Governor Gavin Newsom signed into law Senate Bill 419 making it illegal for both public and charter schools to suspend disruptive students starting July 2020. Merced City School District has prepared for that change introducing the Behavior Integration Center, or BIC, as an alternative to suspensions.
Teacher Edwin Miramontes stood at the front of the classroom as he picked a lesson for his handful of students.
“If I do this,” said Miramontes. “Then this will happen.”
His students chose the consequences lesson.
“For the last section, I want you guys to think, is it worth it?” asked Miramontes as he looked into his student’s eyes.
The program has been in place for a year. Since then, over 270 students have been sent to BIC as a consequence of actions of willful defiance, fighting, or bringing drugs or weapons to school.
Acts of willful defiance include not removing a hat or hood, or constantly clicking a pen on a desk after being asked to stop.

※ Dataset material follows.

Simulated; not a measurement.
{"formula": "YbBr2", "space_group": "Pbca", "property": "lattice thermal conductivity", "of": {"temperature_K": 300}, "method": {"name": "the phonons' Boltzmann equation with three-phonon, four-phonon and isotope scattering, and wave-like tunnelling between branches, on forces from r²SCAN+rVV10", "program": "The DFT code, phono3py 4.13 and FourPhonon 1.3, with our own scripts for the force constants", "known_error": "In our test of r²SCAN near 300 K on 44 crystals that are bonded in three dimensions, it lay typically 13% above single crystals' measured values and 50% above polycrystals', and one in ten was off by a factor of 2."}, "notes": ["The conductivity is a mean over directions, for the perfect lattice as it is at 0 K, whether or not that survives to this temperature.", "The force constants were fitted to the forces in 58 randomly displaced supercells, with Born charges found by perturbation theory with r²SCAN.", "The strongest bonds set the cubic forces' share, which says little of a loosely held atom.", "The carriers' medians are weighted by the heat that each mode carries, and that of the free path needn't be the product of the other two. These medians follow whichever modes still carry the heat, so more scattering can raise them.", "Branches are counted from the lowest at each wavevector.", "The phonons' mesh has 245 wavevectors, and a listed mode's share of the heat is that of all its equivalent wavevectors together. The modes nearest Γ also stand for the longer waves that the mesh misses, so their shares, and those of the lowest frequencies, depend on the mesh.", "Tunnelling between branches is in the conductivity, and is left out of the shares of the heat and of the medians.", "An element's sites are numbered in the order in which the structure lists them.", "Wavevectors q are in the reciprocal axes of the conventional cell.", "The values leave out spin–orbit coupling.", "The remaining notes are on the crystal's structure and ground state.", "A real form can lie above another if it is made at high pressure or temperature. DFT can also misrank two forms, as r²SCAN puts rutile above anatase, and hcp Co above bcc.", "r²SCAN binds trivalent Yb too weakly, by about 0.6 eV for each Yb atom beyond its usual error, and divalent YbCl₂ by 0.4, in our tests against measurement.", "r²SCAN puts ytterbium's filled 4f states too high, so the real gap may be much wider than r²SCAN's.", "With spin–orbit coupling a gap in r²SCAN+rVV10 is usually too narrow, so it needn't be nearer the real one than the gap without."], "caution": "The crystal's structure or ground state is in some doubt; see the notes after the results.", "structure": {"cell": {"a": 6.985, "b": 13.496, "c": 7.279}, "sites": [["Yb", "8c", 0.223, 0.1097, 0.0517], ["Br", "8c", 0.0068, 0.0346, 0.7316], ["Br", "8c", 0.1615, 0.7039, 0.3918]], "relaxed_in": "r²SCAN+rVV10", "starting_structure": "a calculated one from the Materials Project"}, "values": {"conductivity_W_per_m_K": 0.92, "conductivity_by_axis_W_per_m_K": {"a": 1.1, "b": 0.68, "c": 1.0}, "isotopically_pure_conductivity_W_per_m_K": 0.93, "conductivity_in_100_nm_grains_W_per_m_K": 0.77, "conductivity_by_axis_within_one_100_nm_grain_W_per_m_K": {"a": 0.92, "b": 0.55, "c": 0.86}, "frequency_below_which_heat_is_carried_in_100_nm_grains_cm-1": {"50%": 32, "90%": 98}, "percent_of_heat_by_the_lowest_three_branches_in_100_nm_grains": 53, "lattice_thermal_diffusivity_mm2_per_s": 0.65, "isochoric_heat_capacity_MJ_per_m3_K": 1.42, "heat_carriers": {"median_free_path_nm": 14, "median_speed_km_per_s": 1.4, "median_lifetime_ps": 9.7, "percent_of_heat_capacity_that_carries_half_the_heat": 1.1}, "frequency_below_which_heat_is_carried_cm-1": {"50%": 28, "90%": 87}, "percent_of_heat_by_frequency_cm-1": {"0 to 20": 26, "20 to 40": 44, "40 to 60": 12, "60 to 80": 7, "80 to 100": 4, "100 to 120": 3, "over 120": 4}, "percent_of_heat_by_branch": {"1": 20, "2": 19, "3": 21, "4": 5, "5": 5, "6": 2, "7 to 72": 27}, "modes_that_carry_the_most_heat": [{"branch": 3, "at": "q = (0, 0, 1/7)", "equivalent_wavevectors": 2, "frequency_cm-1": 22, "speed_km_per_s": 3.2, "lifetime_ps": 28, "percent_of_heat": 4.0}, {"branch": 3, "at": "q = (0, 1/5, 0)", "equivalent_wavevectors": 2, "frequency_cm-1": 13, "speed_km_per_s": 2.5, "lifetime_ps": 56, "percent_of_heat": 3.1}, {"branch": 3, "at": "q = (1/7, 0, 0)", "equivalent_wavevectors": 2, "frequency_cm-1": 20, "speed_km_per_s": 2.9, "lifetime_ps": 23, "percent_of_heat": 2.7}, {"branch": 3, "at": "q = (1/7, 1/5, 0)", "equivalent_wavevectors": 4, "frequency_cm-1": 23, "speed_km_per_s": 2.5, "lifetime_ps": 18, "percent_of_heat": 2.4}, {"branch": 3, "at": "q = (0, 1/5, 1/7)", "equivalent_wavevectors": 4, "frequency_cm-1": 26, "speed_km_per_s": 2.8, "lifetime_ps": 13, "percent_of_heat": 2.2}, {"branch": 3, "at": "q = (1/7, 0, 1/7)", "equivalent_wavevectors": 4, "frequency_cm-1": 28, "speed_km_per_s": 2.8, "lifetime_ps": 13, "percent_of_heat": 2.2}, {"branch": 2, "at": "q = (1/7, 1/5, 1/7)", "equivalent_wavevectors": 8, "frequency_cm-1": 19, "speed_km_per_s": 1.6, "lifetime_ps": 20, "percent_of_heat": 2.1}, {"branch": 1, "at": "q = (1/7, 1/5, 0)", "equivalent_wavevectors": 4, "frequency_cm-1": 13, "speed_km_per_s": 1.5, "lifetime_ps": 38, "percent_of_heat": 2.0}], "heat_capacity_weighted_anharmonic_linewidth_percent_of_frequency": 3.4, "cubic_forces_at_classical_thermal_displacements_percent_of_harmonic": 23, "four_phonon_percent_of_heat_carrying_phonons_scattering": 7, "tunnelling_percent_of_conductivity": 20}, "ground_state": {"method": "r²SCAN+rVV10", "program": "dft", "energy_above_hull_meV_per_atom": 11, "magnetic_order": "none"}, "notes_on_the_results": {"notes": ["The conductivity would be 6% higher without four-phonon scattering, and unchanged in the relaxation-time approximation.", "Our own correction for the longest sound waves, which phono3py's mesh samples poorly, gives 11% of the conductivity.", "The grains' walls are taken to scatter every phonon. The conductivity in grains includes 0.19 W/(m K) of tunnelling, which was calculated again with the walls' scattering added to the modes' widths. The values by axis within one grain include tunnelling.", "Tunnelling isn't calculated again for the mean values without four-phonon scattering and with one isotope of each element, but is held at 0.19 W/(m K).", "By the fitted force constants, the lowest optical mode at Γ is 30 cm⁻¹, moving the atoms mostly along a, with 60% of its kinetic energy on Yb and 40% on Br (31% on Br1); and the lowest mode of the waves that double the cell, at q = (0, 1/2, 0), is 17 cm⁻¹, moving the atoms mostly along a, with 54% of its kinetic energy on Yb and 46% on Br (23% on Br1 and 23% on Br2). Under 40 cm⁻¹ the fit can be off by tens of cm⁻¹, and can hide a weak instability. A mode can be low because its atoms are heavy, so these shares needn't show which atom is held most loosely.", "A separate calculation of its harmonic spectrum, by frozen waves, found no imaginary mode at its own wavevectors.", "The remaining notes are on the crystal's structure and ground state.", "The crystal lies 11 meV per atom above another structure of this formula, one built by analogy with a form of YbI₂, in space group P-3m1.", "The ground state's band edges weren't searched for again with spin–orbit coupling, so its gap with that may be too wide."]}, "run_times": {"this_property": ["Drawing of randomly displaced supercells: 2 s on 4 vCPUs (AMD EPYC).", "r²SCAN+rVV10 single point, 62 runs: from 17 s (72 atoms, 4 k-points) to 3.0 min (120 atoms, 8 k-points) on 16 vCPUs, summing to 72 min.", "r²SCAN DFPT permittivity and Born charges with their ground state (24 atoms, 36 k-points, 144-point k-mesh for the field's response in a reduced basis): 7.0 min on 16 vCPUs (AMD EPYC).", "phono3py and FourPhonon, phonon Boltzmann transport with three-phonon scattering and randomly sampled four-phonon processes, after a fit of force constants to given forces (24 atoms, 245 three-phonon q-points): 6.8 min on 16 vCPUs (AMD EPYC).", "Together these used 23 vCPU-hours."]}}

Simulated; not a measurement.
{"material": "TaNi₂ on In₂AsP(001)", "family": "metallic compounds on III–V and II–VI semiconductors", "design": {"semiconductor": "In2AsP", "face": "(001)", "contact": "TaNi2"}, "name": "TaNi₂ on In₂AsP(001)", "semiconductor": "In2AsP", "semiconductor_face": "(001)", "contact": "TaNi2", "contact_structure": "relaxed from COD 1522278", "contact_space_group": "I4/mmm", "spin": "none, so any magnetic order is left out", "terminating_element": null, "segregated_element": null, "method": "Periodic cells of alternating semiconductor and contact, each with two interfaces and its own orientation of the contact, which takes the strain. The learned potential PET-MAD chose each cell's endings and arrangement. Our DFT code then relaxed all but the semiconductor's middle in r²SCAN (PAW, 480 eV). A barrier joins r²SCAN's Fermi level to the bulk's HSE06 band edges through the electrostatic potential in that middle, with spin–orbit coupling in the valence edge. It and the interface energy are means of the cell's two interfaces. The interface energy is against the bulk semiconductor and the strained contact, whose strain energy is the learned potential's, at the chemical potentials given, and against the pure element for any added atoms. A relaxation has settled once its forces are under 0.12 eV/Å and the next step promises under 0.03 eV, or once they are under 0.35 eV/Å and two steps have gained under 0.03 eV.", "check_against_measurements": {"summary": "This method failed its comparison with measurements on such contacts. Against 47 published barriers of cleanly laid contacts on III–V crystals, nearly all pure metals and two on an antimony-covered face, it was 0.30 eV off (root mean square), and 0.19 eV too low on average. The difference between two contacts on one crystal was 0.22 eV off, which is worse than the 0.17 eV of predicting none, though the difference between two semiconductors under one metal did beat that. These compounds, the ordered alloys and interface energies are unchecked. So these values are this method's, and aren't known to be a real contact's.", "properties": {}}, "notes": ["arsenic's chemical potential is against its layers as r²SCAN relaxed them, which lie much further apart than in grey arsenic", "every interface is clean and at 0 K; the search lets the outer 3 to 4 Å of each crystal mix, which for a reactive metal can take up most or all of the contact, as that may be only 11 Å thick", "the search is short and can miss the lowest arrangement, and the barriers have no image lowering or band bending", "the k-mesh is shifted to leave out the zone's centre, so states at a band's very edge aren't sampled; a negative barrier means that the Fermi level lies in the band, and its size is rough", "VASP supplied the band edges' small steps from the k-mesh to the true extrema, and the spin–orbit shift", "In₂AsP is an ordered crystal, which stands for the alloy with equal parts"], "caution": "Some of these results are doubtful; see the notes after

Behavior Analyst Lizbeth Duran said often teachers can feel like they have run out of options to help a student, especially when they do not have any more options left.
“Every teacher wants their kids to learn,” said Duran. ” That is the goal and I think that is where a lot of the frustration comes in. Because the teachers lose all of their tools.”
In the 2011-2012 school year, over 330,000 California students were issued willful defiance suspensions. Over the years, willful defiance suspensions have drastically decreased. In the 2017-2018 school year, there were less than 60,000.
“That was one that was up and down the state used far too often,” said Assistant Superintendent of Merced Schools Brian Meisenheimer.
However, suspension rates for children of color remain disproportionate.
According to the study, Get out! Black Male Suspensions in California Public Schools, the statewide suspension rate for black males is 3.6 times greater than the statewide rate for all students. It is not just for suspensions, 63% of students sent through Merced’s BIC program were Hispanic and 19% were African American.
“I think there needs to be a deeper conversation about that because we recognize that too in our district our district,” said Meisenheimer.
“We have made concerted efforts to engage people on why that may be happening. To look for school districts are having success with those particular subgroups and what can we do to support not only them but to the family.”